- [Exercise aim]: Your task is to quote the listing below exactly, beginning with its first line and ending on the line bearing "According to HSE06+SOC, the interface of Ga₀.₁₂₅In₀.₈₇₅As".
┌──
compound; space group; method; remark; excess enthalpy over a mechanical mixture of P-62m Ti2Si and P-62m Ti2C [meV per atom]
Ti6Si2C; P-62m, #189; revTPSS; doubtful: it includes the strain energy of another functional's geometry; -78.26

compound; space group; functional; computed direct band gap [eV]; experiment
wurtzite BP; P63mc; PBE0; 4.390; BP (F-43m): smallest direct gap 4.25 eV (film, photo- and electroreflectance)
Computed values

According to r²SCAN+rVV10, the Pm-3m ZrRu (110)/P6₃mc aluminum nitride (10-10) interface has a shortest distance across of 2.20 Å and an interface dipole of 0.271 eV.
At the r²SCAN+rVV10 level, Fm-3m Pt(110) on P-3m1 CaI2(0001) shows a shortest distance across of 2.63 Å and an interface dipole of 1.15 eV.
According to HSE06+SOC, the interface of Ga₀.₁₂₅In₀.₈₇₅As with In₀.₅Al₀.₃₇₅Ga₀.₁₂₅As, pseudomorphic on In₀.₆₂₅Al₀.₃₇₅As(001) has an electron barrier from the first layer into the second of 0.503 eV, a hole barrier from the first layer into the second of 0.251 eV, a calculated first layer's gap of 0.362 eV and a calculated second layer's gap of 1.12 eV.
According to r²SCAN+rVV10 with HSE06 band edges, Cmcm Hf₃AlN (010) on a Fd-3m carbon (111) substrate, lattice match 2 (remark: this method failed a lab check: a barrier's change between two metals on one substrate) has an electron barrier of 4.17 eV and a hole barrier of 1.13 eV.
According to r²SCAN+rVV10, the P4/nmm bismuth oxychloride (001)/Fm-3m barium telluride (100) interface has a work of separation of 0.260 J/m², a shortest distance across of 3.27 Å and an interface dipole of 0.0994 eV.
At the r²SCAN+rVV10 level, the Pm-3m NdZn (111)/Fm-3m cadmium fluoride (111) interface, lattice match 2 shows a shortest distance across of 2.03 Å and an interface dipole of -2.12 eV.
According to r²SCAN+rVV10, the P-3m1 zirconium ditelluride (0001)/I4/mmm tin(IV) fluoride (001) interface (remark: this method failed a lab check: work of separation) has a work of separation of 0.217 J/m².
At the r²SCAN+rVV10 with HSE06 band edges level, the I-42d copper aluminum diselenide (101)/R3m molybdenum disulfide (0001) heterojunction shows a valence offset (film less substrate) of 0.180 eV and a conduction offset (film less substrate) of 1.08 eV.
According to r²SCAN+rVV10 with HSE06 band edges, the Fm-3m sodium chloride (100)/R-3m Sr₃P₂O₈ (0001) heterojunction has a valence offset (film less substrate) of -0.839 eV and a conduction offset (film less substrate) of -1.69 eV.
According to HSE06+SOC, the interface of Ge₀.₆₂₅Si₀.₃₇₅ with silicon, pseudomorphic on Si₀.₈₇₅Ge₀.₁₂₅(001) has an electron barrier from the first layer into the second of -0.304 eV, a hole barrier from the first layer into the second of 0.598 eV, a calculated first layer's gap of 0.754 eV and a calculated second layer's gap of 1.05 eV.
At the r²SCAN+rVV10 with HSE06 band edges level, P6₃/mmc titanium (0001) on a Pna2₁ zinc silicon nitride (120) substrate (remark: this method failed a lab check: a barrier's change between two metals on one substrate) shows an electron barrier of 2.22 eV and a hole barrier of 2.66 eV.
According to HSE06+SOC, AlAs0.875P0.125/Ge on ZnSe0.9375Te0.0625(110) (remark: this method failed a lab check: barrier for electrons) has an electron barrier from the first layer into the second of -0.0300 eV.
└──
- [Output for this exercise]:
compound; space group; method; remark; excess enthalpy over a mechanical mixture of P-62m Ti2Si and P-62m Ti2C [meV per atom]
Ti6Si2C; P-62m, #189; revTPSS; doubtful: it includes the strain energy of another functional's geometry; -78.26

compound; space group; functional; computed direct band gap [eV]; experiment
wurtzite BP; P63mc; PBE0; 4.390; BP (F-43m): smallest direct gap 4.25 eV (film, photo- and electroreflectance)
Computed values

According to r²SCAN+rVV10, the Pm-3m ZrRu (110)/P6₃mc aluminum nitride (10-10) interface has a shortest distance across of 2.20 Å and an interface dipole of 0.271 eV.
At the r²SCAN+rVV10 level, Fm-3m Pt(110) on P-3m1 CaI2(0001) shows a shortest distance across of 2.63 Å and an interface dipole of 1.15 eV.
According to HSE06+SOC, the interface of Ga₀.₁₂₅In₀.₈₇₅As with In₀.₅Al₀.₃₇₅Ga₀.₁₂₅As, pseudomorphic on In₀.₆₂₅Al₀.₃₇₅As(001) has an electron barrier from the first layer into the second of 0.503 eV, a hole barrier from the first layer into the second of 0.251 eV, a calculated first layer's gap of 0.362 eV and a calculated second layer's gap of 1.12 eV.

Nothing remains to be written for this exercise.